Starting this year, the amount of eligible renovations doubles to $20,000; the maximum credit also doubles to $3,000. The credit is non-refundable, meaning that if it’s more than the taxes you owe, you won’t get the difference as a refund. There is also a BC home accessibility credit, which is 10% of reno expenses, to a maximum of $10,000 in total costs or a top credit of $1,000 – and the BC credit is refundable.
First-time homebuyer’s tax credit
The first-time homebuyers’ tax credit works like the home-accessibility tax credit: when you buy a home, you can claim $750, which is the rate of the lowest tax bracket (15%) applied to $5,000 of the purchase price. Starting this year, you can apply this rate to $10,000 of the purchase price , for a top credit of $1,500.
New multigenerational housing tax credit
If you’re renovating your home to provide living space for another family member, you could be eligible for this new credit, which became active January 1. It offers a 15% credit on costs of up to $50,000, for a maximum credit of $7,500.
Two ways to use your tax refund to take the sting out of inflation
If you’re getting a refund this year, there are many ways you can use it to mitigate inflation, including paying down higher-interest debt. This includes a variable-rate mortgage if you have one.
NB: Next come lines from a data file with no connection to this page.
Relaxed point defects in Ba3La2Ti2Nb2O15 (P-3m1)

Each is one defect in a periodic cell, named by the atoms that it adds and removes. Nearby atoms may have rearranged, and its site needn't be the most stable one. Unless it was free, the lattice is the bulk crystal's, which may come from another functional.

One O vacancy (Ba9La6Nb6O44Ti6, charge +2), loosely relaxed in r2SCAN:
71
Lattice="8.4996 4.9073 0 0 9.8145 0 0 0 11.5863" pbc="T T T"
O 7.026 7.395 0.03
O 8.439 9.855 0.037
Ba 8.481 14.707 0
O 4.142 2.457 0.144
O 5.594 5.035 0.141
O 1.279 7.363 0.134
Ba 5.67 9.81 0.073
O 2.775 9.912 0.152
Ti 5.633 3.272 1.159
Ti 2.812 8.204 1.158
Ti 8.471 8.194 1.186
O 3.063 6.506 2.118
O 7.227 13.719 2.118
O 0.171 1.612 2.151
O 1.519 3.957 2.152
O 4.389 8.809 2.172
O 5.897 11.42 2.17
O 7.205 8.92 2.35
La 2.732 1.697 2.449
O 4.396 3.981 2.365
O 1.577 8.914 2.365
La 5.564 6.587 2.464
La 8.407 11.512 2.465
Nb 2.826 4.918 3.572
Nb 8.487 4.906 3.571
Nb 5.672 9.808 3.611
O 1.328 5.803 4.289
O 6.974 5.767 4.287
O 4.148 10.692 4.287
O 8.44 13.059 4.45
O 1.389 0.874 4.474
O 2.764 3.265 4.473
O 4.245 5.782 4.451
O 5.665 8.171 4.538
O 7.091 10.627 4.535
Ba 0.008 3.264 4.876
Ba 5.637 3.273 4.916
Ba 2.812 8.203 4.917
Ba 2.822 1.641 6.666
Ba 5.567 6.501 6.701
Ba 8.484 11.556 6.695
O 4.189 4.038 7.095
O 1.43 9.076 7.097
O 1.179 4.149 7.247
O 7.012 4.099 7.177
O 2.789 6.6 7.18
O 4.31 8.952 7.189
O 5.739 11.42 7.19
O 8.33 6.72 7.252
Nb 2.753 4.892 8.002
Nb 8.47 4.983 8.002
Nb 5.528 9.892 8.261
La 5.625 3.475 9.127
La 2.641 8.114 9.129
O 6.04 8.063 9.113
O 7.37 10.368 9.116
O 2.933 3.194 9.327
O 4.412 5.628 9.277
O 0.166 8.087 9.275
O 1.536 10.579 9.332
La 8.493 8.184 9.363
O 7.09 5.559 9.467
O 1.562 5.799 9.464
O 4.314 10.595 9.482
Ti 2.745 1.685 10.532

Conversely, consider these two often-misunderstood investment vehicles:
Tax-free savings accounts (TFSAs)
Also thanks to inflation, the yearly limit on TFSA contributions jumped this year, to $6,500 from $6,000. This allows you to hold more investments in your TFSA, which carries the potential for higher returns (and dividends) that you can withdraw from these accounts tax-free. As with the FHSA, unused TFSA room carries forward.
Those carryforwards translate into a lot of room for contributions: if you were 18 years old when TFSAs debuted in 2009, you could hold up to $88,000 in contributions in your TFSA. Those could be in a range of investments, from stocks to mutual funds to term deposits. To ensure you’re making the most of your TFSA, be sure to consult a financial advisor.
Registered education savings plans (RESPs)
The cost of post-secondary education is only going to rise from here, and a well-funded RESP for a child or grandchild is a great way to helping defray those costs.
You contribute to the plan much like you would to an RRSP, but unlike with an RRSP, you can’t deduct your contribution from your income. There are also grants available from the federal government – such as the Canada Education Savings Grant (CESG) – and from the province, including, the BC Training & Education Savings Grant (BCTESG).
Notes about government education grants
The lifetime maximum amount a child can get through the CESG is $7,200. It is available until the end of the calendar year in which the child turns 17. To apply for the CESG, personal contributions must be made to an RESP. Anyone can open and contribute to an RESP for a child – not just the child’s parents.
For the BCTESG, the amount is $1,200. You can apply for the child from the day they turn 6 until and the day before they turn 9. The child and their parent or guardian must be residents of British Columbia at the time of application and have a valid Social Insurance Number.
When your child or grandchild is ready for post-secondary school, they can withdraw funds from the RESP. They will have to pay tax on them, but their income is likely to be low at this point, so their tax payable would likely be minimal – or zero. Again, it’s best to speak with your advisor about the best education savings strategies for you.
Get the advice you need
Tax planning can be complicated, especially as your assets, income and investments grow. If you don’t already have one, you may want to work with a tax professional to provide sophisticated and specialized strategies suited to your needs. Your financial advisor can help connect you with a tax expert. Whether you’re looking to save on taxes or want to turn your refund into an investment opportunity, the right advice can help with achieving your goals.